By its very nature, Dylan's art is hybrid and impure. His lyrics aren't intended for the page and when you read them that way it's clear. The tone is flat. They cannot be read metrically. They are bereft of the nuances the singer suggests in his phrasing, his lonesome voice wailing like a freight train in the vast Midwestern night.
Simply put, the words are meant to be sung. This reviewer shares with Richard Goldstein the minority view about his vocals: "Dylan's voice was a lot wider than anything I had ever heard. It had peaks and recesses, and great dark groves of manzanita where the tonsils might have been." In addition, the singer's phrasing gives the words an unpredictable twist in its careening swoops, abrupt turns, rises and falls, high, keening wails. Listen to how Dylan's emphasis and inflection falls on certain words ("success," for example); his phrasing yields ambiguities, sensuous pleasures, and double entrendres that cannot be found on the page. The singer employs many voices, altering and evolving his instrument's sound to embody each album's specific concept or mood.
Further, Dylan's language cannot be separated from the music that accompanies them, and the music itself is hybrid: English folk ballads, the blues, country, rockabilly, Chuck Berry, "sea chanteys, drinking songs, tall tales, and early rock and roll," as Greil Marcus observed in his Basement Tapes liner notes. On "Blonde on Blonde," the carnivalesque music is wholly wedded to "Visions of Johanna's" vast Goyaesque cityscapes. Elsewhere, the album's music sounds equally as hilarious, joyous, boozy, sleazy or affecting as the lyrics themselves or else it serves as bouncy rejoinder to a nightmarish narrative; "Stuck inside of Mobile with the Memphis Blues Again," for instance, is filled with the spaced-out displacement of dreams.
The lyrics invite analysis, but Goldstein writes, "There was a deft opacity to Dylan's work which functioned as a kind of counterpoint, adding a tension of denial to whatever he said, so that you could never really commit yourself to an interpretation without feeling like a fool." That is, the songwriter employed surrealist technique which joins unlikely opposites and contrasts. "The charge [of surrealist art]," contends Norman Mailer, "comes more from sound than from meaning." The words both invite and deny meaning. However, it should also be said, as Goldstein noted, that "Pop music has been a first sphere of cultural authority, a testing ground for ideas and attitudes which later reflect themselves in behavior." Time itself has granted the songs a certain transparency.

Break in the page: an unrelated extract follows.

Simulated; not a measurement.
{"formula": "Co2IrO6", "space_group": "P4_2/mnm", "property": "surface energy and band edges", "of": {"face": "(0 0 1)", "terminations": ["CoO2, with IrO2 at 1.49 Å beneath it as cut", "CoO2, with IrO2 at 1.49 Å beneath it as cut"]}, "method": {"name": "r²SCAN+U (U = 2.3 eV on Co) on a slab", "program": "dft", "known_error": "Magnets with a gap are untested, and on ten faces of other crystals ionisation energies were on average 0.8 eV too low in r²SCAN and 0.4 eV off in HSE06, and up to 1.7 and 1.1 too low. No slab in those tests had a U."}, "notes": ["The slab was started in the crystal's magnetic order, and no other was tried at the face.", "The band edges given are the crystal's own.", "The surface stress is rough: in our test on one face of a metal, it went from 0.8 to 1.9 N/m with the mesh and the thickness.", "The cut breaks 21.1 Co–O (1.88 Å) bonds per nm², for the two new faces together.", "The slab's two sides end in the same planes, but their atoms may lie differently, so its energy and stress are their means, and any pair of numbers has one for each.", "With a U, the d or f electrons at a face may have several states, and no other was sought.", "The slab is bare and stoichiometric. A learned potential (PET-OMat) chose its cut and starting positions, from which r²SCAN+U relaxed it, with its middle held. A reconstruction may have been missed.", "The remaining notes are on the crystal's structure and ground state.", "With spin–orbit coupling a gap in r²SCAN+U is usually too narrow, so it needn't be nearer the real one than the gap without.", "r²SCAN+U can choose the wrong magnetic order, or give one to a crystal that really has none."], "caution": "Some of these results are doubtful; see the notes after them.", "structure": {"cell": {"a": 4.359, "c": 8.816}, "sites": [["Co", "4e", 0, 0, 0.3341], ["Ir", "2a", 0, 0, 0], ["O", "4f", 0.3063, 0.3063, 0], ["O", "8j", 0.3038, 0.3038, 0.3296]], "relaxed_in": "r²SCAN+U (U = 2.3 eV on Co)", "starting_structure": "a calculated one from the Alexandria database", "slab": {"atoms": 108, "thickness_A": 26.4, "surface_cell": {"a": 6.16, "b": 6.16, "gamma": 90.0}}}, "values": {"mean_surface_energy_J_per_m2": 1.75, "ionisation_energy_eV": [5.68, 5.53], "electron_affinity_eV": [5.55, 5.4], "work_function_eV": [5.63, 5.48], "mean_tensile_surface_stress_averaged_over_directions_N_per_m": -1.6, "outer_atoms_move_out_from_slab_middle_A": [{"O": -0.03, "Co": -0.07}, {"Co": -0.09, "O": -0.03}]}, "ground_state": {"method": "r²SCAN+U", "program": "dft", "energy_above_hull_meV_per_atom": 7, "magnetic_order": "antiferromagnetic"}, "notes_on_the_results": {"notes": ["A thinner slab gives 1.74 J/m² at the end of its relaxation, but 1.76 in its final run, which may be in another state of its spins or orbitals.", "The slab has no gap. That may be because its faces have states of their own or charge passes between them, but also because its d or f electrons have filled other orbitals than in the crystal, so all its values are doubtful.", "A calculation of the band edges in HSE06 failed.", "The values leave out spin–orbit coupling, which takes the crystal's gap from 0.12 to 0.00 eV, and can move both band edges. If it inverts the bands, the real face may have states that cross the gap.", "The remaining notes are on the crystal's structure and ground state.", "Where a spin is spread over several atoms, as here, the gap in r²SCAN+U was mostly from a tenth to nearly all of HSE06's in our tests."]}, "run_times": {"this_property": ["The learned potential PET-OMat, first guess at the structure, which DFT may not use (36 atoms): 11 s on 4 vCPUs (AMD EPYC).", "The learned potential PET-OMat, screening and relaxations of candidate slabs, 5 runs: from 7 s (at most 96 atoms) to 9.4 min (at most 200 atoms, 8 faces) on 16 vCPUs, summing to 18 min.", "r²SCAN+U relaxation in a fixed cell, 6 runs (spin-polarised, cell with vacuum): from 3.8 min (72 atoms, 36 k-points, 6 steps) to 31 min (108 atoms, 36 k-points, 20 steps) on 16 vCPUs, summing to 73 min.", "r²SCAN+U relaxation in a fixed cell, 2 runs (216 atoms, spin-polarised, cell with vacuum): 15 min (8 k-points, 5 steps) and 18 min (18 k-points, 4 steps) on 32 vCPUs (Intel Xeon).", "r²SCAN+U single point, 11 runs (spin-polarised): from 57 s (36 atoms, 110 k-points) to 22 min (180 atoms, 12 k-points, cell with vacuum) on 16 vCPUs, summing to 80 min.", "r²SCAN+U single point (216 atoms, 36 k-points, spin-polarised, cell with vacuum): 28 min on 32 vCPUs (Intel Xeon).", "r²SCAN+U single point with band energies (216 atoms, 36 k-points, bands at 14 k-points, spin-polarised, cell with vacuum): 43 min on 32 vCPUs (Intel Xeon).", "r²SCAN+U single point with band energies (36 atoms, 32 k-points, bands at 1 k-point, spin-polarised): 21 s on 4 vCPUs (AMD EPYC).", "r²SCAN+U single point with band energies, 2 runs (spin-polarised): 28 s (36 atoms, 75 k-points, bands at 1 k-point) and 34 min (180 atoms, 12 k-points, bands at 14 k-points, cell with vacuum) on 16 vCPUs (Intel Xeon).", "HSE06 single point with band energies (36 atoms, 32 k-points, bands at 2 k-points, spin-polarised): 65 s on 32 vCPUs (AMD EPYC).", "HSE06 single point, with its SCF unconverged (72 atoms, 16 k-points, spin-polarised, cell with vacuum): 41 min on 16 vCPUs (Intel Xeon).", "HSE06 single point, unfinished (72 atoms, 16 k-points, spin-polarised, cell with vacuum): 20 h on 16 vCPUs (Intel Xeon).", "HSE06 single point (108 atoms, 4 k-points, spin-polarised, cell with vacuum): 16 min on 16 vCPUs (Intel Xeon).", "Together these used 446 vCPU-hours.", "These runs were for 3 cuts of its faces together."]}}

In "Ballad of a Thin Man," Dylan sings, "You should be made to wear earphones." While it's obvious that the songwriter is familiar with the work of poets such as Arthur Rimbaud, Eliot, and Allen Ginsberg--the songwriter's "the ghost of electricity howls in the bones of her face" and Ginsberg's "the machinery of other skeletons," to take but one example--in the end, any serious assessment of Bob Dylan's art of song cannot be made apart from the singer's voice and the music that accompanies the words. All are inseparable.